Our Saint Francis of Assisi group has been reading Pope Francis’ encyclical Fratelli Tutti. During our February Zoom meeting, we discussed Chapter 5. We’ve all heard the adage “Never discuss politics or religion in polite company.” But in Chapter 5, our fearless Pope Francis mixes both. The chapter’s title is “A better kind of politics”. It starts:
The development of a global community of fraternity based on the practice of social friendship on the part of peoples and nations calls for a better kind of politics, one truly at the service of the common good. Sadly, politics today often takes forms that hinder progress towards a different world.

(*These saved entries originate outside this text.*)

Computed values

La<sub>4</sub>Ag<sub>3</sub>In in R-3m, #166
functional: r2SCAN meta-GGA
reflectance at 450 nm: 49 %
reflectance at 550 nm: 54 %
reflectance at 633 nm: 52 %
reflectance at 650 nm: 53 %

NpIr<sub>2</sub>B<sub>2</sub>C in I4/mmm, #139
functional: r2SCAN meta-GGA
reflectance at 450 nm: 50 %
reflectance at 550 nm: 48 %
reflectance at 633 nm: 50 %
reflectance at 650 nm: 51 %

Sc<sub>4</sub>Ge<sub>2</sub>C in I4/mmm, #139
functional: r2SCAN meta-GGA
reflectance at 450 nm: 43 %
reflectance at 550 nm: 48 %
reflectance at 633 nm: 49 %
reflectance at 650 nm: 49 %

SrPd<sub>3</sub>B in Pm-3m, #221
functional: r2SCAN meta-GGA
reflectance at 450 nm: 45 %
reflectance at 550 nm: 59 %
reflectance at 633 nm: 52 %
reflectance at 650 nm: 51 %

KCu<sub>6</sub>P<sub>2</sub> in P4/mmm, #123
functional: r2SCAN meta-GGA
reflectance at 450 nm: 41 %
reflectance at 550 nm: 39 %
reflectance at 633 nm: 39 %
reflectance at 650 nm: 40 %

Cu<sub>5</sub>Zn in C2/m, #12
functional: r2SCAN meta-GGA
reflectance at 450 nm: 57 %
reflectance at 550 nm: 69 %
reflectance at 633 nm: 83 %
reflectance at 650 nm: 86 %

YPdAu in I4mm, #107
functional: r2SCAN meta-GGA
reflectance at 450 nm: 40 %
reflectance at 550 nm: 34 %
reflectance at 633 nm: 41 %
reflectance at 650 nm: 44 %

Ba<sub>2</sub>Au<sub>4</sub>InBi<sub>3</sub> in P-4m2, #115
functional: r2SCAN+rVV10
reflectance at 450 nm: 48 %
reflectance at 550 nm: 54 %
reflectance at 633 nm: 53 %
reflectance at 650 nm: 53 %

LaOsGeSi in P21/m
functional: r2SCAN meta-GGA
reflectance at 450 nm: 44 %
reflectance at 550 nm: 44 %
reflectance at 633 nm: 43 %
reflectance at 650 nm: 43 %

Sc<sub>2</sub>NiZnC in P4/mmm, #123
functional: r2SCAN meta-GGA
reflectance at 450 nm: 47 %
reflectance at 550 nm: 49 %
reflectance at 633 nm: 44 %
reflectance at 650 nm: 43 %

NbW<sub>6</sub>Mo in P4/mmm, #123
functional: r2SCAN meta-GGA
reflectance at 450 nm: 53 %
reflectance at 550 nm: 56 %
reflectance at 633 nm: 58 %
reflectance at 650 nm: 58 %

Y<sub>6</sub>PTe<sub>5</sub> in C2/m, #12
functional: r2SCAN+rVV10
reflectance at 450 nm: 19 %
reflectance at 550 nm: 19 %
reflectance at 633 nm: 29 %
reflectance at 650 nm: 32 %

Fe6Ga in R-3m
functional: r2SCAN meta-GGA
reflectance at 450 nm: 49 %
reflectance at 550 nm: 53 %
reflectance at 633 nm: 56 %
reflectance at 650 nm: 56 %

Sr<sub>2</sub>MgAu<sub>4</sub>Ga<sub>3</sub> in P-4m2, #115
functional: r2SCAN meta-GGA
reflectance at 450 nm: 64 %
reflectance at 550 nm: 68 %
reflectance at 633 nm: 71 %
reflectance at 650 nm: 71 %

WMo<sub>2</sub> in Fmmm, #69
functional: r2SCAN meta-GGA
reflectance at 450 nm: 59 %
reflectance at 550 nm: 58 %
reflectance at 633 nm: 58 %
reflectance at 650 nm: 58 %

ScRh<sub>3</sub>Si<sub>2</sub> in Imma, #74
functional: r2SCAN meta-GGA
reflectance at 450 nm: 45 %
reflectance at 550 nm: 50 %
reflectance at 633 nm: 55 %
reflectance at 650 nm: 54 %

Pope Francis tells us that politics is not something inherently bad. Indeed, he goes on to say:
[Good] politicians are doers, builders with ambitious goals, possessed of a broad, realistic and pragmatic gaze that looks beyond their own borders. Their biggest concern should not be about a drop in the polls, but about finding effective solutions to “the phenomenon of social and economic exclusion, with its baneful consequences…
And:
Even as forms of fanaticism, closedmindedness and social and cultural fragmentation proliferate in present-day society, a good politician will take the first step and insist that different voices be heard.
We must regularly practice the virtue of charity:
Only a gaze transformed by charity can enable the dignity of others to be recognized and, as a consequence, the poor to be acknowledged and valued in their dignity, respected in their identity and culture, and thus truly integrated into society.

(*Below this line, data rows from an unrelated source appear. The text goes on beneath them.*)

Calculated properties

Within DFT (r2SCAN), NbRb3O4 (I-42m) is found to have a directionally averaged hole effective mass (harmonic mean) of 3.856 mₑ.

Within DFT (r2SCAN), CuPtCo4 (Pmm2) is found to have a N(E) within ~0.2 eV of EF of 0.663 states/eV per atom, a spin polarization P close to the Fermi level of -61.95 % and a largest local magnetic moment (spin contribution) of 2.097 Bohr magnetons.

Within SevenNet-l3i5 (machine-learned potential), Zn3BeSe2Te2 (Pmm2) is found to have a ΔHf of -0.57 eV/atom.

Ru9Mo (P-6m2) was studied in DFT-PBEsol, where its D_calc equals 12.37 g/cm^3, its mean nearest-neighbor separation equals 2.635 Å, its unit-cell parameter a equals 2.701 Å, its cell length c equals 21.37 Å and its avg. NN distance at the Mo site (12 neighbors) equals 2.705 Å.

Within DFT (LDA), Sc2Se2Te (Immm) (+0.5% biaxial strain in the (001) plane) is found to have a total energy per atom referenced to zero strain of 0.470 meV per atom and a direction-averaged in-plane stress σip (positive for tension) of 0.653 GPa.

Y4SeO2 (R-3m) (biaxial ε∥ = -0.5%, (11-20) plane) was studied in PET-OMat-S (machine-learned potential), where its V/N equals 19.6 A^3/atom.

InBPAs (R3m) was studied in DFT (r2SCAN), where its N(E) within ~0.2 eV of EF equals 0.244 states/eV per atom and its mean Fermi velocity ⟨vF⟩ equals 7.509 10⁵ m/s.

NiPtPdTe6 (P312) was studied in DFT-PBEsol, where its V/N equals 23.4 A^3/atom.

Politics can serve a noble cause:
We are still far from a globalization of the most basic of human rights. That is why world politics needs to make the effective elimination of hunger one of its foremost and imperative goals…Hunger is criminal; food is an inalienable right.
Pope Francis makes it clear: politicians can’t leave their Christian values at the door before entering their chambers. But this is also true, when us non-politicians enter the workplace (even if it’s virtual), or movie theater, or encounter a homeless person in front of the grocery store.
Working together, we can help take care of our common home.